We want to understand how the work grows as the input data gets bigger when UDFs are involved.
Scenario Under Consideration
Analyze the time complexity of the following Hadoop UDF example.
public class MyUDF extends UDF {
public IntWritable evaluate(Text input) {
int sum = 0;
String[] parts = input.toString().split(",");
for (String part : parts) {
sum += Integer.parseInt(part);
}
return new IntWritable(sum);
}
}This UDF takes a comma-separated string, splits it, converts each part to a number, and sums them up.
Identify Repeating Operations
Look at what repeats as the input grows.
- Primary operation: Loop over each element after splitting the string.
- How many times: Once for each part in the input string (depends on input size).
How Execution Grows With Input
As the number of parts in the input string grows, the UDF does more work.
| Input Size (n) | Approx.
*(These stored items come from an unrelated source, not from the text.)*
r2SCAN+rVV10 run on ordered HgI₁.₅Br₀.₅ [Cm] finished: V/N = 37.4 Å³/atom
DFT-r2SCAN run on KCuZrS₃ [Cmcm] finished: V/N = 21.6 Å³/atom
DFT-r2SCAN run on CuSe2 [Pa-3] finished: V/N = 19.2 Å³/atom; vs lab value: CuSe2 (Pnnm): volume = 20.40 Å³/atom (diffraction)
DFT-r2SCAN run on GeOCl₂ [Cmc2₁] finished: V/N = 28.7 Å³/atom
DFT-r2SCAN run on FeRuP₈ [C2] finished: V/N = 14.8 Å³/atom
DFT-r2SCAN run on Rb₄UO₅ [I4] finished: V/N = 20.9 Å³/atom
DFT-r2SCAN run on VFeSb [F-43m] finished: V/N = 16.8 Å³/atom
DFT-r2SCAN run on Cs₂SrTa₂O₇ [R-3m] finished: V/N = 24.8 Å³/atom
DFT-HSE06 run on Zn₂ScSbO₆ [R3] finished: V/N = 11.1 Å³/atom
r2SCAN+rVV10 run on PrAgCl₄ [P3] finished: V/N = 22.8 Å³/atom
DFT-r2SCAN run on Li5AuO4 [C2/m] finished: V/N = 10.1 Å³/atom
r2SCAN+rVV10 run on half-Heusler CePdBi finished: V/N = 26.5 Å³/atom
DFT-r2SCAN run on Na₂Au₃Sn [R-3m] finished: V/N = 21.4 Å³/atom
DFT-r2SCAN run on ScTiMo₂C₄ [P-3m1] finished: V/N = 10.6 Å³/atom
r2SCAN+rVV10 run on K2Sc2Se3S [R3m] finished: V/N = 24.9 Å³/atom
r2SCAN+rVV10 run on Hg₂BOF₃ [Cm] finished: V/N = 15.2 Å³/atom
DFT-r2SCAN run on Zr₂NiP₂ [P6₃/mmc] finished: V/N = 16.1 Å³/atom
DFT-HSE06 run on ordered Cd₀.₅Zn₀.₅O [I-42d] finished: V/N = 13.9 Å³/atom
DFT (LDA) run on KAlF4 [P-62m] finished: V/N = 12.8 Å³/atom; vs lab value: KAlF4 (P4/mbm): volume = 13.05 Å³/atom (diffraction)
r2SCAN+rVV10 run on vacancy-ordered double perovskite Rb2PdBr6 [Fm-3m] finished: V/N = 30.4 Å³/atom; vs lab value: volume = 27.94 Å³/atom (diffraction)
r2SCAN+rVV10 run on AgGaTeSe [I2₁2₁2₁] finished: V/N = 27.2 Å³/atom
DFT-r2SCAN run on Cr₂N [P-31m] finished: V/N = 10.4 Å³/atom; vs lab value: volume = 9.97 Å³/atom (diffraction)
r2SCAN+rVV10 run on K₄Po₃ [R-3m] finished: V/N = 45.7 Å³/atom
DFT-PBEsol run on BaCo₂Ta₈Se₈ [P4₂/m] finished: V/N = 32.6 Å³/atom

First-principles data

Within LAK, CuNiRu (P3m1, #156) is found to have a density of states within about 0.2 eV of the Fermi level of 1.084 states/eV per atom and a mean Fermi velocity of 3.232 10⁵ m/s.
Hf2Si3N5 (I4/mmm, #139) was studied in GGA-PBE, where its density of states within about 0.2 eV of the Fermi level equals 0.218 states/eV per atom.
RuFeCr2N (P4/mmm, #123) (-1% isotropic strain within the (110) plane) was studied in GGA-PBEsol, where its density of states within about 0.2 eV of the Fermi level equals 1.154 states/eV per atom, its energy relative to the unstrained cell equals 4.136 meV/atom and its mean in-plane stress, positive in tension equals -6.412 GPa.
Within r²SCAN, L12 ZnPt3 (Pm-3m, #221) is found to have a density of states within about 0.2 eV of the Fermi level of 0.909 states/eV per atom.
ZrMoS4 (P2/m) (at 2 GPa) was studied in GFN1-xTB (tight binding) (remark: doubtful: it relaxed to a cell whose proportions differ from the given one's by over 8%), where its density of states within about 0.2 eV of the Fermi level equals 1.057 states/eV per atom.
Within GGA-PBEsol, VNbTaN3 (P3m1, #156) (uniaxial strain ε = +3% along [0001]) (remark: doubtful) is found to have a density of states within about 0.2 eV of the Fermi level of 0.088 states/eV per atom.
TaScC2 (P6_3/mmc, #194) was studied in GGA-PBE, where its density of states within about 0.2 eV of the Fermi level equals 0.154 states/eV per atom.
VPtSi (P6_3/mmc, #194) (+1.5% isotropic strain within the (0001) plane) was studied in rSCAN, where its density of states within about 0.2 eV of the Fermi level equals 0.586 states/eV per atom, its spin polarisation near the Fermi level equals 41.30 % and its largest spin moment on one atom equals 2.091 μB.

Task: estimate the DFT-PBE result for Ti2Cr2Ni4Si7 (#139).
Answer: E_form -0.49 eV atom⁻¹

Q: What does PET-OMat-S (machine-learned potential) give for Ni5In4Sn (Cm)?
A: The E_form is -0.03 eV atom⁻¹.

Q: What does DFT-PBE give for L11 NiCu (R-3m)?
A: The E_form is 0.01 eV atom⁻¹.

Q: What does DFT-PBEsol give for YAgSn (#189)?
A: The E_form is -0.67 eV atom⁻¹.

Q: What does DFT-PBE give for In2AlN3 (#164)?
A: The E_form is -0.07 eV atom⁻¹.

Task: estimate the PET-OMat-S (machine-learned potential) result for Ta2VC3 (#174).
Answer: E_form -0.08 eV atom⁻¹

Q: What does DFT-r2SCAN give for InAl3O6 (#146)?
A: The E_form is -2.94 eV atom⁻¹.

Task: estimate the DFT-r2SCAN result for Hf5CN4 (#87).
Answer: E_form -1.87 eV atom⁻¹

Task: estimate the MACE-MPA-0 (machine-learned potential) result for LaEuO3 (#156).
Answer: E_form -3.22 eV atom⁻¹

Q: What does DFT-PBE give for AlNbTe2 (#164)?
A: The E_form is -0.09 eV atom⁻¹.

Q: What does DFT-PBE give for Si2ZrTiO8 (#25) (remark: doubtful: it includes the strain energy of another functional's geometry)?
A: The E_form is -2.56 eV atom⁻¹.

Task: estimate the WC result for RbO (#194).
Answer: E_form -1.15 eV atom⁻¹
When Rb2O2 (Immm) is measured, the formation enthalpy is -472 kJ/mol (298 K).

Q: What does SevenNet-l3i5 (machine-learned potential) give for Pb2LaNbO6 (#25)?
A: The E_form is -2.16 eV atom⁻¹.

Task: estimate the DFT-r2SCAN result for Pb3CdS4 (#166) (remark: doubtful: it includes the strain energy of another functional's geometry).
Answer: E_form -0.66 eV atom⁻¹

Task: estimate the DFT-PBEsol result for RhCo2 (#164) (remark: doubtful: it includes the strain energy of another functional's geometry).
Answer: E_form 0.10 eV atom⁻¹

Task: estimate the RPBE result for Au4Cu (R-3m).
Answer: E_form 0.00 eV atom⁻¹

Q: What does DFT-PBEsol give for MoSi2C3 (#156)?
A: The E_form is 0.12 eV atom⁻¹.

Task: estimate the PBE+D3(BJ) result for Ca2CuBiO4 (#123) (remark: doubtful: it includes the strain energy of another functional's geometry).
Answer: E_form -1.62 eV atom⁻¹

Task: estimate the PBE+U result for Ruddlesden–Popper Sr2FeO3F.
Answer: E_form -2.91 eV atom⁻¹

Q: What does SevenNet-l3i5 (machine-learned potential) give for Ta5VN6 (P-62m)?
A: The E_form is -1.19 eV atom⁻¹.

Q: What does DFT-PBEsol give for Ga3PAsSb (#8) (remark: doubtful: it includes the strain energy of another functional's geometry)?
A: The E_form is -0.22 eV atom⁻¹.

Q: What does DFT-PBEsol give for Sb2Ga3P5 (#160)?
A: The E_form is -0.06 eV atom⁻¹.

Q: What does TPSS give for In2Al2As3Sb (Pm)?
A: The E_form is -0.26 eV atom⁻¹.

Task: estimate the LAK result for TaSi3C2Ge2 (#6) (remark: doubtful: it includes the strain energy of another functional's geometry).
Answer: E_form 0.35 eV atom⁻¹

Q: What does TPSS give for Ba2CdHgTe4 (#31) (remark: doubtful: it includes the strain energy of another functional's geometry)?
A: The E_form is -1.04 eV atom⁻¹.

Task: estimate the DFT (LDA) result for TiGeS3Se (#156) (remark: doubtful: it includes the strain energy of another functional's geometry).
Answer: E_form -0.96 eV atom⁻¹

Q: What does WC give for Ni2Ge3 (#164) (remark: doubtful: it includes the strain energy of another functional's geometry)?
A: The E_form is -0.12 eV atom⁻¹.

Q: What does DFT-PBEsol give for Ba2HfPbO6 (#123)?
A: The E_form is -2.58 eV atom⁻¹.

Task: estimate the LAK result for In3Ga2P4As (#160) (remark: doubtful: it includes the strain energy of another functional's geometry).
Answer: E_form -0.47 eV atom⁻¹

Task: estimate the PET-MAD-S 1.6+D3(BJ) (machine-learned potential) result for Sn4Se5S3 (#156).
Answer: E_form -0.49 eV atom⁻¹

Task: estimate the MACE-MPA-0 (machine-learned potential) result for lithium gallium disulfide (#160).
Answer: E_form -0.86 eV atom⁻¹

Task: estimate the DFT-PBEsol result for VNbSe4 (P21/c) (spins ferromagnetic).
Answer: E_form -0.65 eV atom⁻¹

First-principles data

Crystal  Symmetry  Case  Method  Result  experiment
moncheite (PtTe₂)  -  -  HSE12+SOC  calculated band gap E_g 0.00 eV  PtTe2 (1T monolayer, P-3m1): band gap = 0.51 eV (monolayer, film, scanning tunneling spectroscopy)
Li2MgGeTe4  I-4  -  r2SCAN meta-GGA  ε(0) 8.3  -
Ti2WCu6  P6/mmm  -  EAM (force field)  bulk elastic modulus 125 GPa  -
CrB-type NiB  -  -  MACE-MPA-0 (machine-learned potential)  lowest ω_opt(Γ) (< 0 if imaginary) 195.4 cm⁻¹  -
CAl4Cl6O  R3m  -  DFT-LDA  calculated direct gap E_g,dir 2.367 eV  -
ZrPdCu4  F-43m  -  HSE06 hybrid DFT  lowest ω_opt(Γ) (< 0 if imaginary) 99.11 cm⁻¹  -
N5 Nb4  I4/m, no. 87  under biaxial strain of +1.6% in the (001) plane  PET-MAD-S 1.6 (machine-learned potential)  V/N 11.5 Å3/atom  unstrained N5 Nb4 (I4/m): volume = 11.28 Å³/atom (diffraction)
Ge2 Pt1  Fm3̄m, no. 225  -  optB86b-vdW  V/N 18.4 Å3/atom  Ge2 Pt1 (Pnnm): volume = 17.39 Å³/atom (diffraction)
Cl1 P1 Se1  P3m1, no. 156  -  PET-OMat-S+D3(BJ) (machine-learned potential)  c44 8.84 GPa; Poisson's ratio ν_H in the Hill approximation 0.256  -
Pb1 Se3 Te1 Zn3  Pm, no. 6  -  BEEF-vdW  formation energy per atom -0.52 eV atom⁻¹  -
Ag1 Br3 Cl1 Cs1 Cu1 Tl1  P1, no. 1  -  SOGGA  calculated band gap E_g 2.49 eV  -
ordered Ga₀.₅Al₀.₅BN₂  R3m, no. 160  biaxially strained by +2% in the (0001) plane, cell otherwise fixed  BLYP  energy relative to the unstrained structure 10.71 meV per atom; mean biaxial stress (tension positive) 9.528 GPa  -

Operations |
|---|---|
| 10 | About 10 splits and sums |
| 100 | About 100 splits and sums |
| 1000 | About 1000 splits and sums |
Pattern observation: The work grows directly with the number of parts; doubling input doubles work.
Final Time Complexity
Time Complexity: O(n)
This means the time to run the UDF grows linearly with the input size.
Common Mistake
[X] Wrong: "The UDF runs in constant time no matter the input size."
[OK] Correct: The UDF loops over each part of the input, so more parts mean more work and longer time.
Interview Connect
Understanding how UDFs scale helps you write efficient data processing code and explain your choices clearly in interviews.
Self-Check
"What if the UDF used nested loops over the input parts? How would the time complexity change?"